» **TASK STATEMENT**:
Return every line from the one with "A: The calculated Eg is 0.6 eV." through the one with "Answer: calculated Eg 0.3 eV", inclusive, exactly as it appears below.
===== MATERIAL FOR THIS TASK =====
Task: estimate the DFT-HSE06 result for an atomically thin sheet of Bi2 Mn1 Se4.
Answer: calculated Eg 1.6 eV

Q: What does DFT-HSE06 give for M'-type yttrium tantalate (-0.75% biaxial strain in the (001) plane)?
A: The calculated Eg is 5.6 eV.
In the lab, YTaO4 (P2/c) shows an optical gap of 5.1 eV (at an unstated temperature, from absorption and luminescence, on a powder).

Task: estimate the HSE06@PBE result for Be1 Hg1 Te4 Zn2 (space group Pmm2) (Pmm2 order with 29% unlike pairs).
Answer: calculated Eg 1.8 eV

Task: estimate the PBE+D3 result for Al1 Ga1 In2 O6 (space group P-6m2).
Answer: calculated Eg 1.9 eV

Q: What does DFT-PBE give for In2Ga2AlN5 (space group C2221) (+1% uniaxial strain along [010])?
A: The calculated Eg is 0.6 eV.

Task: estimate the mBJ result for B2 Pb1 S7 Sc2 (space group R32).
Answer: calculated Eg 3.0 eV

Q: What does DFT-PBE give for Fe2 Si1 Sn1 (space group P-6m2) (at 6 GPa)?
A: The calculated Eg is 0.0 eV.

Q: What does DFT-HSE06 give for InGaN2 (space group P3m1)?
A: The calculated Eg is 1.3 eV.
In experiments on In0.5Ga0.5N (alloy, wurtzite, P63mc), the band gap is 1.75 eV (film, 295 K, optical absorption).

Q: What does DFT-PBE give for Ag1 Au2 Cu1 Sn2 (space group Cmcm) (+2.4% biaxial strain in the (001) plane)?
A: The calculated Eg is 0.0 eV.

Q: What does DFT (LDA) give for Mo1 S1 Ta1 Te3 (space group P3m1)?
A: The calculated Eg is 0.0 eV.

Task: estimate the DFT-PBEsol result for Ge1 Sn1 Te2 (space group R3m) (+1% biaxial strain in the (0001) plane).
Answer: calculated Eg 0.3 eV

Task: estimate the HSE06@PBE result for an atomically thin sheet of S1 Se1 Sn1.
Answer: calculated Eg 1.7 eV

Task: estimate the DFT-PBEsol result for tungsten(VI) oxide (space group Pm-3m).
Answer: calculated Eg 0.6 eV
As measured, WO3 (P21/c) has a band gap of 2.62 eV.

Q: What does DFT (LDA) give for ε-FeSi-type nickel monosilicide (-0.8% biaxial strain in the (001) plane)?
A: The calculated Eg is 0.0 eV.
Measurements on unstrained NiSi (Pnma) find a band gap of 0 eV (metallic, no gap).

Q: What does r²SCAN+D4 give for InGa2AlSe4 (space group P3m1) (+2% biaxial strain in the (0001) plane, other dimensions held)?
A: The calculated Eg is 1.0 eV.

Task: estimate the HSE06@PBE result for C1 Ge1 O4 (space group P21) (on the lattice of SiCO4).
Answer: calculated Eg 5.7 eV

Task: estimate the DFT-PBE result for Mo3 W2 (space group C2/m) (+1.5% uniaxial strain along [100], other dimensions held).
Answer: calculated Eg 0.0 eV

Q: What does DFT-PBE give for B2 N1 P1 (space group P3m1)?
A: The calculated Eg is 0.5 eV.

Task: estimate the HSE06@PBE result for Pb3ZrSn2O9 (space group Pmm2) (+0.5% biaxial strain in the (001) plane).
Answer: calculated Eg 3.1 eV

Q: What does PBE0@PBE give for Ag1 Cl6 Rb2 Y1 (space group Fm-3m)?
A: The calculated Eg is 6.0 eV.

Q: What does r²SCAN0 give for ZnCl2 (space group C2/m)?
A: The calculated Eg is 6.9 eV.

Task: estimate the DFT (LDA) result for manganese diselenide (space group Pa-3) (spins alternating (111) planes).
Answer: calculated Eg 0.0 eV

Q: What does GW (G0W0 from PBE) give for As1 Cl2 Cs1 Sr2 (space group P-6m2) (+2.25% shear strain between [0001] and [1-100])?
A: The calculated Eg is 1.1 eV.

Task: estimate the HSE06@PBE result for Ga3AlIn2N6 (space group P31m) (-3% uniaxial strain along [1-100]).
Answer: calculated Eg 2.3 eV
=====
===== MATERIAL FOR THIS TASK =====
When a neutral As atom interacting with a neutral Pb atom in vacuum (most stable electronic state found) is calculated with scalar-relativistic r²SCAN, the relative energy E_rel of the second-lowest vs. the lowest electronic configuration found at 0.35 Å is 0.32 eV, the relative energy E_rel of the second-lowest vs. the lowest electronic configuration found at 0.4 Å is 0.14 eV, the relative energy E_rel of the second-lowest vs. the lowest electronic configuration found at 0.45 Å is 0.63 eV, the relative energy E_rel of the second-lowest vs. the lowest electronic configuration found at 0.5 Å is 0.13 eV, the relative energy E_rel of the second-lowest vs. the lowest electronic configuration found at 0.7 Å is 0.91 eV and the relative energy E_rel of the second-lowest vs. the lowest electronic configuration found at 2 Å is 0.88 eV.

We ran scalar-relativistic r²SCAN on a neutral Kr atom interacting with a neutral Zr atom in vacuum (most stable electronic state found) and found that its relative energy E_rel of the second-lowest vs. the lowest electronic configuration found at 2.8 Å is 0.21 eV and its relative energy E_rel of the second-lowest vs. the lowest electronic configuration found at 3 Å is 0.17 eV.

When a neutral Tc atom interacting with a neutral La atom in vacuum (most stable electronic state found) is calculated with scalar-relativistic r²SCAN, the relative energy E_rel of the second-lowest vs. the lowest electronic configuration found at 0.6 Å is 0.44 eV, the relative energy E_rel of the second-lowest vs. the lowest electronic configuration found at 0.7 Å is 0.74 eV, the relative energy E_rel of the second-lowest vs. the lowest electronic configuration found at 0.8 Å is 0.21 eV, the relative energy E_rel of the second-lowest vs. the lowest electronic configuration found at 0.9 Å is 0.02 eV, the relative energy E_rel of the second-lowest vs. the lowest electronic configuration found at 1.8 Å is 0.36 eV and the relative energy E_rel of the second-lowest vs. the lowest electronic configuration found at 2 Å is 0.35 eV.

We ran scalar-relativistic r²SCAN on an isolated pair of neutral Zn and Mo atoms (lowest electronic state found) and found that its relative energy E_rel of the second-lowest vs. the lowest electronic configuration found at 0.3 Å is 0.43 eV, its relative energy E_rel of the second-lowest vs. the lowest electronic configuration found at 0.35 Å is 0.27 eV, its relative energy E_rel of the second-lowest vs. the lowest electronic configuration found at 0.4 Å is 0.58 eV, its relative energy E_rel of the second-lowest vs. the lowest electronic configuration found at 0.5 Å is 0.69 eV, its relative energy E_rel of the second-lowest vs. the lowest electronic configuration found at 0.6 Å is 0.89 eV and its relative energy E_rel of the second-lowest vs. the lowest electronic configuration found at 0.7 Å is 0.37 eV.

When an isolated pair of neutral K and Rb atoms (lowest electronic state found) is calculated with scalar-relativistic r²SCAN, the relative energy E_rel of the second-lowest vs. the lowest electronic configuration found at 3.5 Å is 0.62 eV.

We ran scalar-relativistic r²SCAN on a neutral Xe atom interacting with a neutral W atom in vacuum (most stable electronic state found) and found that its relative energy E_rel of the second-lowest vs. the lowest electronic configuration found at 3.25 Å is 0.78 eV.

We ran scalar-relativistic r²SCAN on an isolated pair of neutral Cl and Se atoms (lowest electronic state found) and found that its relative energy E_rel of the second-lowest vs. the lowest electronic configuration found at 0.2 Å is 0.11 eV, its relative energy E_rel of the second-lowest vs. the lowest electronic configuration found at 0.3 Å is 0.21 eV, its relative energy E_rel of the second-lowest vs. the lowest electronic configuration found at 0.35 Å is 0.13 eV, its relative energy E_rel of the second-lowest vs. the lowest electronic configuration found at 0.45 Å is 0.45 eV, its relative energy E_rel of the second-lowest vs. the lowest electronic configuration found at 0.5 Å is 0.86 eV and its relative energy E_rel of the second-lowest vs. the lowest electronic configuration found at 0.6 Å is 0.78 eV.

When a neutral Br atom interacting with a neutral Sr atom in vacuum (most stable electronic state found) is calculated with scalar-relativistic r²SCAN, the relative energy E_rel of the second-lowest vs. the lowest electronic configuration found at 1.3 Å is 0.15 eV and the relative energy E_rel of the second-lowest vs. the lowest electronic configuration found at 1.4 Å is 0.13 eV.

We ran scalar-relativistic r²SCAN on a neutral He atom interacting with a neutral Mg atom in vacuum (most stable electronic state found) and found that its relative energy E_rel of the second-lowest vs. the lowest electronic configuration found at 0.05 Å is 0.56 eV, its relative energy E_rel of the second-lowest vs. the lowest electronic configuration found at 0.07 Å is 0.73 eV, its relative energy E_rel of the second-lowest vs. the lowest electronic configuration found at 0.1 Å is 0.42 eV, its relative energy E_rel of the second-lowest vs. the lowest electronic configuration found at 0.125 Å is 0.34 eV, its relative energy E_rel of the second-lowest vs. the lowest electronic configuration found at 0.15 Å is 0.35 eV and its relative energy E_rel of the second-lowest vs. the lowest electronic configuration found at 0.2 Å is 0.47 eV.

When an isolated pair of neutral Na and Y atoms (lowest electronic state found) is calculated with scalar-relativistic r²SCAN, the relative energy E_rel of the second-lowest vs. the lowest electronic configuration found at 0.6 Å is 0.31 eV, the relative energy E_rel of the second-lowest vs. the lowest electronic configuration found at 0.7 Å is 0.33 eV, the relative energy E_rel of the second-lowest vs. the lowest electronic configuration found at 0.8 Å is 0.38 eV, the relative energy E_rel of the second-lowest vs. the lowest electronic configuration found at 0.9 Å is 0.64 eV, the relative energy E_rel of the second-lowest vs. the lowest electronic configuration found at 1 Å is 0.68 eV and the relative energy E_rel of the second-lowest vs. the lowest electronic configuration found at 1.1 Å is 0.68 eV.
=====
» **OUTPUT FOR THIS TASK**:
A: The calculated Eg is 0.6 eV.

Task: estimate the mBJ result for B2 Pb1 S7 Sc2 (space group R32).
Answer: calculated Eg 3.0 eV

Q: What does DFT-PBE give for Fe2 Si1 Sn1 (space group P-6m2) (at 6 GPa)?
A: The calculated Eg is 0.0 eV.

Q: What does DFT-HSE06 give for InGaN2 (space group P3m1)?
A: The calculated Eg is 1.3 eV.
In experiments on In0.5Ga0.5N (alloy, wurtzite, P63mc), the band gap is 1.75 eV (film, 295 K, optical absorption).

Q: What does DFT-PBE give for Ag1 Au2 Cu1 Sn2 (space group Cmcm) (+2.4% biaxial strain in the (001) plane)?
A: The calculated Eg is 0.0 eV.

Q: What does DFT (LDA) give for Mo1 S1 Ta1 Te3 (space group P3m1)?
A: The calculated Eg is 0.0 eV.

Task: estimate the DFT-PBEsol result for Ge1 Sn1 Te2 (space group R3m) (+1% biaxial strain in the (0001) plane).
Answer: calculated Eg 0.3 eV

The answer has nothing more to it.